▶ Exercise objective: According to the provided text on record theory, what determines a worker's wage on the job in the Postel-Vinay and Robin (2002) model?

[Provided text — start]

While this paper only examines search applications, record theory is potentially applicable in
a variety of contexts. Records statistics arise whenever we get to observe the extremes from an
unknown number of observations. This structure characterizes a variety of economic environments.
For example, in the Postel-Vinay and Robin (2002) model, the wage a worker earns on his job
is the maximum of the outside offers the worker receives, but most panel surveys do not record
the number of times the worker receives a matching outside offer. A related example is the
problem of optimal contracting with one-sided commitment in Beaudry and DiNardo (1991) in
which the optimal strategy for the firm is to pay its worker a wage that reflects the record economic
conditions since the employment relationship began, which may be only imperfectly observable to
the econometrician. Another example involves auctions in which we do not observe how many
potential bidders there are (e.g. internet auctions where we don’t know whether those who visit
the site are seriously intent on bidding), and all we get to observe are those bids that already
exceed previous bids without knowing how many bidders had the opportunity to offer a higher bid
but chose not to. Yet another application that is discussed at some length in Arnold, Balakrishnan,
and Nagaraja (1998) involves optimal stopping problems, since the event that we reach a point
at which we exceed some threshold can be translated into the statement that the record value
exceeds some cutoff. Record statistics could thus serve as an important tool for economists in
both empirical and theoretical applications.

14

On the presence of a Pareto tail in cross-sectional earnings distributions, see Neal and Rosen (2000).

[Provided text — finish]
[Data — start]

ML-r2SCAN+U predicts that the (001) face of triclinic AgMnAsO4 (space group P-1, No. 2) (from the bulk band edges) has an E_vac − E_VBM of 6.20 eV.
ML-HSE06 gives the (001) face of triclinic Be3PH6CBr3Cl4 (space group P-1, No. 2) (from the bulk band edges) an E_vac − E_VBM of 7.79 eV.
ML-HSE06 gives the (11-1) face of monoclinic AuVO4 (space group C2/c, No. 15) (from the bulk band edges) an E_vac − E_VBM of 8.56 eV.
ML-r2SCAN+rVV10 predicts that the (001) surface of C14H11NO4S (space group P-1) (from the bulk band edges) has an E_vac − E_VBM of 5.60 eV.
ML-HSE06 gives the (221) face of orthorhombic Cd2Nb2O7 (space group Cmc21, No. 36) (from the bulk band edges) an E_vac − E_VBM of 8.00 eV.
ML-HSE06 gives the (0001) face of rhombohedral YTa3Co2O12 (space group R-3m, No. 166) (from the bulk band edges) an E_vac − E_VBM of 8.06 eV.
ML-r2SCAN predicts that the (102) face of tetragonal NaZn2AlS4 (space group I-42m, No. 121) (from the bulk band edges) has an E_vac − E_VBM of 6.19 eV.
ML-r2SCAN predicts that the (0001) surface of BaAlBO4 (space group R3) (from the bulk band edges) has an E_vac − E_VBM of 4.69 eV.
ML-HSE06 predicts that the (010) surface of AgAlO2 (space group Pna21) (from the bulk band edges) has an E_vac − E_VBM of 7.24 eV.
ML-HSE06 predicts that the (11-1) face of monoclinic NbS4 (space group C2/c, No. 15) (from the bulk band edges) has an E_vac − E_VBM of 5.12 eV.
ML-r2SCAN gives the (100) face of monoclinic K5SbO5 (space group C2, No. 5) (from the bulk band edges) an E_vac − E_VBM of 2.46 eV.
ML-r2SCAN+rVV10 predicts that the (112) face of tetragonal MgGeAs2 (space group I-42d, No. 122) (from the bulk band edges) has an E_vac − E_VBM of 5.16 eV.
ML-r2SCAN gives the (210) surface of HgFe2O4 (space group Fd-3m) (from the bulk band edges) an E_vac − E_VBM of 5.79 eV.
ML-r2SCAN gives the (10-11) face of rhombohedral KLuSe2 (space group R-3m, No. 166) (from the bulk band edges) an E_vac − E_VBM of 4.48 eV.
ML-r2SCAN gives the (010) surface of Sb2O3 (space group Pccn) (from the bulk band edges) an E_vac − E_VBM of 5.68 eV.
ML-HSE06 predicts that the (20-1) surface of Rb2CdO2 (space group C2/m) (from the bulk band edges) has an E_vac − E_VBM of 3.46 eV.
ML-HSE06 predicts that the (2-1-13) surface of Mg2Hf7O16 (space group R-3) (from the bulk band edges) has an E_vac − E_VBM of 7.86 eV.
ML-r2SCAN predicts that the (11-23) surface of Ca6CrN5 (space group P63/mcm) (from the bulk band edges) has an E_vac − E_VBM of 2.41 eV.
ML-r2SCAN predicts that the (100) surface of BaVCd12Pb2BrO19 (space group Pmm2) (from the bulk band edges) has an E_vac − E_VBM of 5.70 eV.
ML-HSE06 predicts that the (10-10) surface of LaYGa2O6 (space group P31m) (from the bulk band edges) has an E_vac − E_VBM of 6.59 eV.
ML-r2SCAN gives the (10-10) surface of InP (space group P63mc) (from the bulk band edges) an E_vac − E_VBM of 5.33 eV.
ML-HSE06 gives the (010) face of triclinic Ca6Mg5Cd9Ga10O40 (space group P1, No. 1) (from the bulk band edges) an E_vac − E_VBM of 6.60 eV.
ML-HSE06 predicts that the (11-20) face of rhombohedral Fr3Ga2(NH2)9 (space group R-3c, No. 167) (from the bulk band edges) has an E_vac − E_VBM of 4.63 eV.
ML-r2SCAN+U gives the (001) surface of Ge2VSbO6 (space group P21/c) (from the bulk band edges) an E_vac − E_VBM of 5.39 eV.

[Data — finish]

▶ Your solution: The maximum of the outside offers the worker receives.